With it being summertime and having a long stretch of good weather, I wanted to bring attention to the likelihood of encountering powered paragliders (PPGs) and other ultralight aircraft (ULACs) that are not equipped with radios or ADS-B. On an instructor time-building flight, we were approaching Benton Harbor (BEH) with intent to land. Near pattern altitude on an approximate 3-mile right base for Runway 10,…the right seat pilot saw the shadow of a parachute pass beneath the right side of the aircraft over the shoreline. About a second later, the left seat pilot saw a green canopy about 500 feet below the aircraft. A climb was initiated to increase separation, and the approach into BEH was altered. We saw 6 to 8 PPGs at varying altitudes in the vicinity of the airport. In talking with other pilots recently, PPGs and ULACs have also been seen in the vicinity of Westfield Airport (I72) and Indianapolis Executive (TYQ).

Ensure that pilots and instructors have knowledge that PPGs and ULACs operate outside of the areas that…have charted symbology. If you consider an area…good…for sightseeing, other people do as well, and awareness should be heightened.

On the Waterfront

A seasoned light seaplane pilot describes an NMAC and identifies a nearly invisible, yet deadly threat. A candid discussion and some practical suggestions follow.

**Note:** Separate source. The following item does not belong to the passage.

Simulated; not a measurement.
{"formula": "BaSc(BO3)2", "space_group": "C2/c", "property": "band gap", "method": {"name": "HSE06, without phonons or spin–orbit coupling", "program": "dft", "known_error": "We have no test on such magnets, and in our tests on 44 magnetic insulators of 3d metals HSE06 missed the measured gap by 0.7 eV on average."}, "notes": ["The least direct gap is taken within one spin.", "Coordinates of k are in the reciprocal axes of the conventional cell.", "The remaining notes are on the crystal's structure and ground state.", "r²SCAN can choose the wrong magnetic order, or give one to a crystal that really has none."], "structure": {"cell": {"a": 8.556, "b": 9.672, "c": 6.824, "beta": 108.71}, "sites": [["Ba", "4e", 0, 0.1201, 0.25], ["Sc", "4e", 0, 0.6875, 0.25], ["B", "8f", 0.2108, 0.4109, 0.2061], ["O", "8f", 0.0971, 0.3289, 0.0693], ["O", "8f", 0.1389, 0.1421, 0.6819], ["O", "8f", 0.1789, 0.4527, 0.7274]], "relaxed_in": "r²SCAN", "starting_structure": "a calculated one from the Alexandria database"}, "values": {"band_gap_eV": 0.62, "gap_type": "indirect, but nearly direct", "valence_top_at": "Γ", "conduction_bottom_at": "zone-boundary point k = (0, 1, 0)", "least_direct_gap_eV": 0.64, "least_direct_gap_at": "zone-boundary point k = (0, 1, 0)", "sizes_of_the_largest_moments_within_atomic_spheres_μB": {"O": 0.16}}, "ground_state": {"method": "r²SCAN", "program": "dft", "energy_above_hull_meV_per_atom": 110, "band_gap_eV": 0.23, "magnetic_order": "ferromagnetic", "kind_of_order_is_decided_in_this_method": false}, "notes_on_the_results": {"notes": ["Both edges belong to the minority spin."]}, "run_times": {"this_property": ["HSE06 single point with band energies, 2 runs (20 atoms, 45 k-points, spin-polarised): 42 s (bands at 5 k-points) and 62 s (bands at 8 k-points) on 16 vCPUs (AMD EPYC)."]}}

While departing from Lake Berryessa (seaplane water takeoff), I spotted a paraglider being towed up to altitude by a boat.… As paragliders commonly operate in this area and do not communicate with pilots on the common traffic advisory frequency (CTAF), searching for them is part of my standard scan.… I kept my eyes fixed on both the boat and the paraglider so that I could mentally draw a line where the tow cable should be. As I climbed up through 3,500 feet (staying clear of the paraglider), I saw something that looked like a small scratch on the transparent canopy of my aircraft. Upon further inspection, I realized it was the towline of a second paraglider and made an immediate evasive action to avoid it. During the maneuver, I spotted the paraglider several hundred feet up above me.… I was so focused on avoiding the first paraglider, I completely missed a second one until I almost made contact with the tow line. As a seaplane pilot…very familiar with the area and…with hundreds of hours flying in and out of Lake Berryessa, this is extremely worrisome to me.… I have never felt concerned about midair collisions.… However,…lack of communication from the paragliders causes an extreme threat, especially to pilots not familiar with the airspace or seasonal operation of paragliders. Over the past two years, this problem has gotten worse.… In my opinion, requiring the paraglide boats to monitor 122.9 or marking the towline with streamers for visibility would go a long way to decrease the likelihood of a midair collision.

Disrupted Airport Operations

This small aircraft pilot reported multiple airborne conflicts that disturbed and endangered the existing local traffic.

Two powered paragliders operating from the east side of the airport crossed both runways at low altitude, causing a Cessna 140 to abort its takeoff run. The same powered paragliders crossed the parachute landing area at 200 feet while jumpers were in the air.

Skydivers on a tandem jump cannot move away due to the characteristics of their canopies and the obvious lack of thrust to maneuver around obstacles. This was not the first time such incidents happen. The power paraglider group has been causing close calls and constantly keeps crossing both runways at low altitudes, interfering with traffic.

A Hazard to Navigation

This small aircraft pilot reported a navigational hazard spawned, in part, by mass paraglider operations. The reporter further laments the notion that regulatory requirements are unclear and suggests that government action is needed.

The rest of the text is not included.